Let $P_+$ be the projector onto a Bell state, $P_+ := |\Phi^+\rangle \langle \Phi^+|$, where $|\Phi^+\rangle = (|00\rangle + |11 \rangle)/\sqrt{2}$. The entanglement cost aims to quantify the rate *m/n* at which it is possible to convert $P_+^{\otimes m}$ into $\rho^{\otimes n}$ with a LOCC operation $\Lambda$. Since it is usually impossible to perform this exactly, we settle for $\Lambda(P_+^{\otimes m}) \approx \rho^{\otimes n}$ and let the quality of the approximation be quantified by a distance measure $D(\Lambda(P_+^{\otimes m}), \rho^{\otimes n})$ which can be either the Bures distance, the trace distance or another suitable distance. The entanglement cost *EC* is then the infimum of all possible rates *m/n* such that the approximation can be made arbitrarily good by choosing *m* and *n* large enough.
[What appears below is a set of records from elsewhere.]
RbRa2BiO5 in Immm, orthorhombic was studied in ML-r²SCAN (remark: without LO-TO splitting), where its highest zone-center phonon equals 596 cm-1.
Hf3SnW2O14 in R32, rhombohedral was studied in ML-r2SCAN+U (remark: without LO-TO splitting), where its highest zone-center phonon equals 962 cm-1.
Gd2MoO6 in I4_1/acd, tetragonal was studied in ML-r²SCAN (remark: without LO-TO splitting), where its highest zone-center phonon equals 916 cm-1.
NaFe3O8 in C2/m, monoclinic was studied in ML-r2SCAN+U (remark: without LO-TO splitting), where its highest zone-center phonon equals 903 cm-1.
* lead zinc fluoride (PbZn2F6) (P-31m, no. 162), (0001) face, from the bulk band edges: ML-HSE E_vac − E_VBM 7.0 eV
* Pt3Cu4Zn intermetallic (Pmmm, no. 47), (012) face: ML-r²SCAN specific surface energy 1.7 J/m2
* Li2BiSbSe4 (P2/m): ML-r2SCAN+rVV10 estimated energy band gap 1.0 eV
* Be27SeS26 (F-43m, no. 216), (110) face: ML-r²SCAN E_vac − E_VBM 6.6 eV
* silver scandium sulfide (AgScS2) (I-42d, no. 122), (102) face, from the bulk band edges: ML-HSE E_vac − E_VBM 6.8 eV
* sodium tin bromide (NaSnBr3) (Cm, no. 8): ML-r2SCAN+rVV10 estimated energy band gap 2.4 eV
* Nb(110) on an orthorhombic perovskite-type LaInO3(100) substrate: ML-r2SCAN+rVV10 (remark: this method failed a lab check) reversible work per unit area to separate the interface into two free surfaces 3.1 J/m2
* Ti(TeS3)2 (P21/c), (011) surface: ML-r2SCAN+rVV10 specific surface energy 0.3 J/m2
* R-3c Ti2O3(0001)/Fd-3m C(111) interface: ML-r2SCAN+rVV10 (remark: this method failed a lab check) work per unit area to separate the interface into two free surfaces 4.2 J/m2
* hafnium zirconium carbide (HfZr4C5) (R-3m, no. 166): ML-r²SCAN bare plasma frequency ω_pl 3.2 eV
* Cu3In3Sn5 intermetallic (P-42m, no. 111), (100) face: ML-r2SCAN+rVV10 specific surface energy 0.7 J/m2
* amorphous Fe70P22Hf8: ML-r²SCAN (remark: a learned potential made the glass) gravimetric density 8.0 g/cm3
* Na2Pb(CO3)2 (R-3m, no. 166): ML-r²SCAN effective mass of holes 2.7 m₀
* Sn(TeO4)F2 (P21/c): ML-r²SCAN B_0 87 GPa
* cesium lithium chloride (Cs2LiCl3) (P2/m, no. 10): ML-r2SCAN+rVV10 effective mass of holes 5 m₀
* BaHf0.75Ti0.25O3/YScO3, strained to PrScO3 (001): an ML model of a dielectric-dependent hybrid + SOC (remark: this method failed a lab check) conduction band offset of the second layer with respect to the first layer 2.1 eV
* Pcca BiGaO3(001) on Cmc21 Bi2SiO5(100): ML-r2SCAN+rVV10 with HSE06 band edges valence band offset of the film with respect to the substrate 0.8 eV
* amorphous Si89C11 oxynitride with 50% N: ML-r2SCAN with HSE06's shift (remark: a learned potential made the glass; this method failed a lab check) estimated optical band gap (Tauc) 4.7 eV
* Sc2O2S (P63/mmc): ML-HSE ion-clamped dielectric constant 5.3
* (SiO2)0.964(Sc2O3)0.036 glass: an ML model of a learned potential specific mass 2.2 g/cm3
* La0.5Zr0.44Al0.06O0.56N0.773 glass: ML-r2SCAN+rVV10 (remark: a learned potential made the glass) E_form -2.4 eV per atom
* CuZn(110) on SnO2(100) (rutile structure): ML-r2SCAN+rVV10 (remark: this method failed a lab check) reversible work per unit area to separate the interface into two free surfaces 1.3 J/m2
* AgInS2 (I-42d), Sn on In's site, in the growth that favours it most: ML-r2SCAN with HSE06 band edges (remark: further charges may be stable) formation energy ΔE_f with the Fermi level at the center of the bandgap 0.1 eV
* Ge17Sb18S65 glass: ML-r²SCAN (remark: a learned potential made the glass) static relative permittivity 10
F-43m ZnSe(110) on Fd-3m Co3O4(100) / ML-r2SCAN+rVV10 with HSE06 band edges / valence band discontinuity ΔE_v (positive if higher in ZnSe): 0.93 eV
V3In5Bi2O18 [P63/m] / ML-HSE / estimated band gap E_g: 3.92 eV
MgGeO3 (magnesium metagermanate) [C2/c], phosphorus at the oxygen position, at the allowed chemical potentials that minimize its formation energy / ML-r2SCAN with HSE06 band edges (remark: further charges may be stable) / ΔH_f (E_F = E_VBM + E_g/2): 4.41 eV
As2Te2S [P21/c] / ML-r²SCAN / hole effective mass: 0.77 m_e
Ga3Co in contact with a-Al2O3 / ML-r²SCAN (remark: a learned potential made the glass) / work of adhesion W_ad for rigid separation: 0.63 J/m2
FO3 [I4/mcm] / ML-r²SCAN / m_e*: 4.5 m_e
Si2TeSe [R3m], Te vacancy / ML-r2SCAN+rVV10 with HSE06 band edges (remark: further charges may be stable) / ε(−1/0) − E_v: 0.08 eV
amorphous Te17W59S24 / ML-r2SCAN+rVV10 (remark: a learned potential made the glass) / formation energy: 0.05 eV atom⁻¹
stack of two TaTcTe4 monolayers / ML-r2SCAN+rVV10 (remark: this method failed a lab check) / work of adhesion: 0.346 J/m2
Ta2Ni3O8 [Pbam], N on O's site / ML-r2SCAN with HSE06 band edges (remark: further charges may be stable) / ε(−1/0) − E_v: 1.41 eV
C6H7ClN2Ba3Pb [P2_1/c] / ML-r2SCAN+rVV10 / hole effective mass: 1.34 m_e
TiBe5Al4 intermetallic [P4/mmm] / ML-r²SCAN / free-carrier plasma frequency: 5.63 eV
La7Ga8Pd4 intermetallic [R-3] / ML-r²SCAN / free-carrier plasma frequency: 2.13 eV
Ba3Y4O9 [R32] / ML-r²SCAN / static k value: 27.3
BeO [Cmcm], Be migration by the interstitial mechanism, charge: 2, path: the easiest / ML-HSE06 on a learned potential's paths / barrier height for migration: 0.50 eV
P4/mbm KAlF4(001) on P42/nmc HfO2(001) / ML-r2SCAN+rVV10 with HSE06 band edges / valence band discontinuity ΔE_v (positive if higher in KAlF4): 1.06 eV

Na₄CdZnSi₄O₁₂ [C2] by ML-HSE06 → predicted bandgap 5.31 eV
amorphous Ta₂₀.₆B₁₁.₁O₆₈.₃ by ML-r²SCAN with HSE06's shift (remark: a learned potential made the glass; this method failed a lab check) → predicted optical band gap (Tauc) 4.83 eV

This can be formulated mathematically as [quant-ph/0008134]:

- $E_c(\rho) = \inf \{ E \mid \forall \epsilon > 0, \delta > 0, \exists m, n, \Lambda, |E-\frac{m}{n}| \leq \delta \text{ and } D(\Lambda(P_+^{\otimes m}), \rho^{\otimes n}) \leq \epsilon\}.$

### Relations to other entanglement measures

The entanglement cost has been show to be equal to the regularization of the entanglement of formation,

$$ E_C(\rho) = \lim_{n \to \infty} \frac{1}{n} E_f(\rho^{\otimes n}). $$ If the entanglement of formation turns out to be additive, the entanglement cost will be equal to the entanglement of formation.